It’s all very well to say that pumpkin is such a nutritional powerhouse, but what good is it for besides pies and puddings? And do you have to wrestle one of those big orange gourds into the kitchen every time you want to eat some?
A winter squash, pumpkin is usually only available fresh in the autumn and early winter. The rest of the year you might have trouble finding a fresh edible one.
However, one of the best features of this vegetable is that it’s readily available all year long in an inexpensive canned form. Yes, you can always have pumpkin pudding on hand. Kids love it and so do adults, especially those who are sometimes skeptical of “healthy” foods. They will dig right in when you serve it (especially if you make our pumpkin pudding recipe).
Canned pumpkin is one of those foods that goes against the notion that fresh is always best. Not only is it sometimes difficult if not impossible to find the fresh variety, canned pumpkin is actually more nutritious. Yes, you read it right!

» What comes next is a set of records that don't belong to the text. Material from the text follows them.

chalcopyrite CdGeP2 (space group I-42d) by r2SCAN (remark: without LO-TO splitting) → highest zone-center phonon frequency 382 cm-1
antifluorite Rb₂O by r2SCAN (remark: without LO-TO splitting) → highest zone-center phonon frequency 179 cm-1
Sc₃ZnN (space group Pm3̄m, cubic) by r2SCAN (remark: without LO-TO splitting) → highest zone-center phonon frequency 471 cm-1
SiO₂ (space group P6₃22, hexagonal) by PBEsol (remark: without LO-TO splitting) → highest zone-center phonon frequency 1242 cm-1; vs experiment: SiO2 (P42/mnm): highest zone-centre phonon = 966.2 cm⁻¹ (Raman)
MgCd2Hg2S5 (space group R3m) by r2SCAN (remark: without LO-TO splitting) → highest zone-center phonon frequency 362 cm-1
ZrNb₃C₂N₂ (space group Pmmm, orthorhombic) by PET-OMAD-S (machine-learned potential) (remark: without LO-TO splitting) → highest zone-center phonon frequency 620 cm-1
Ag₂GaAlS₄ (space group I4̄, tetragonal) by PET-OMAD-S (machine-learned potential) (remark: without LO-TO splitting) → highest zone-center phonon frequency 420 cm-1
CoRu₃Sn₈ (space group P422, tetragonal) by MACE-MPA-0 (machine-learned potential) (remark: without LO-TO splitting) → highest zone-center phonon frequency 177 cm-1
TaNiCu₄ (space group F4̄3m, cubic) by HISS (remark: without LO-TO splitting) → highest zone-center phonon frequency 407 cm-1
NiAs-type PtSn (space group P6₃/mmc, hexagonal), biaxially strained by +0.75% in the (0001) plane by HISS (remark: without LO-TO splitting) → highest zone-center phonon frequency 201 cm-1
δ1-MoN by PET-OMAD-S (machine-learned potential) (remark: without LO-TO splitting) → highest zone-center phonon frequency 483 cm-1
MgY₃N (space group Pm3̄m, cubic), biaxially strained by +3% in the (001) plane by PBEsol (remark: without LO-TO splitting) → highest zone-center phonon frequency 394 cm-1
ZrO₂ (space group Pca2₁, orthorhombic), biaxially strained by -0.5% in the (010) plane by PBEsol (remark: without LO-TO splitting) → highest zone-center phonon frequency 713 cm-1; vs experiment: unstrained ZrO2 (monoclinic, P21/c): highest zone-centre phonon = 757 cm⁻¹ (highest Raman-active mode, Raman spectroscopy)
Ag₂ZnSiS₂Se₂ (space group Fmm2, orthorhombic) by PET-OMat-S (machine-learned potential) (remark: without LO-TO splitting) → highest zone-center phonon frequency 446 cm-1
Ru₇Pt (space group Fmm2, orthorhombic) by MACE-MPA-0 (machine-learned potential) (remark: without LO-TO splitting) → highest zone-center phonon frequency 219 cm-1
Zn₅S₃SeTe (space group R3m, rhombohedral) by PBEsol (remark: without LO-TO splitting) → highest zone-center phonon frequency 332 cm-1
K₂CuIrH₆ (space group P3̄m1, trigonal) by HSE06 (remark: without LO-TO splitting) → highest zone-center phonon frequency 2008 cm-1
Ba₂Sc₂O₅ (space group P4/mmm, tetragonal), pressurized to 9 GPa by HSE06 (remark: without LO-TO splitting) → highest zone-center phonon frequency 802 cm-1
Cd₄Zn₂SeS₃Te₂ (space group C2, monoclinic), under biaxial strain of -4.5% in the (001) plane, other dimensions fixed by PBEsol (remark: without LO-TO splitting) → highest zone-center phonon frequency 329 cm-1
ScPtPdIn (space group F-43m), -3.6% biaxial strain in the (111) plane by PBEsol (remark: without LO-TO splitting) → highest zone-center phonon frequency 248 cm-1
MgIrZn (space group I4mm, tetragonal) by PET-OMAD-S (machine-learned potential) (remark: without LO-TO splitting) → highest zone-center phonon frequency 309 cm-1
Hg₂Zn₃SSe₄ (space group R3m, rhombohedral) by PET-OMAD-S (machine-learned potential) (remark: without LO-TO splitting) → highest zone-center phonon frequency 307 cm-1
WRu₃ (space group I4/mmm, tetragonal) by PBEsol (remark: without LO-TO splitting) → highest zone-center phonon frequency 206 cm-1
LiAlI₄ (space group I4̄, tetragonal) by PBEsol (remark: without LO-TO splitting) → highest zone-center phonon frequency 335 cm-1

Canned pumpkin purée (don’t get it mixed up with “pumpkin pie filling,” which has added sugar and spices), has been cooked down to reduce the water content that you’d find in a gourd. That means more nutrition per bite. Note that pumpkin from a cooler climate will often have more flavor and sweetness than one that grows in a warmer place.
Not a fan of pumpkin? You can get a lot of the same nutritional kick from butternut squash. Like pumpkin, it’s delicious when oven roasted and tossed into a green salad, or as a side dish at any time of the year.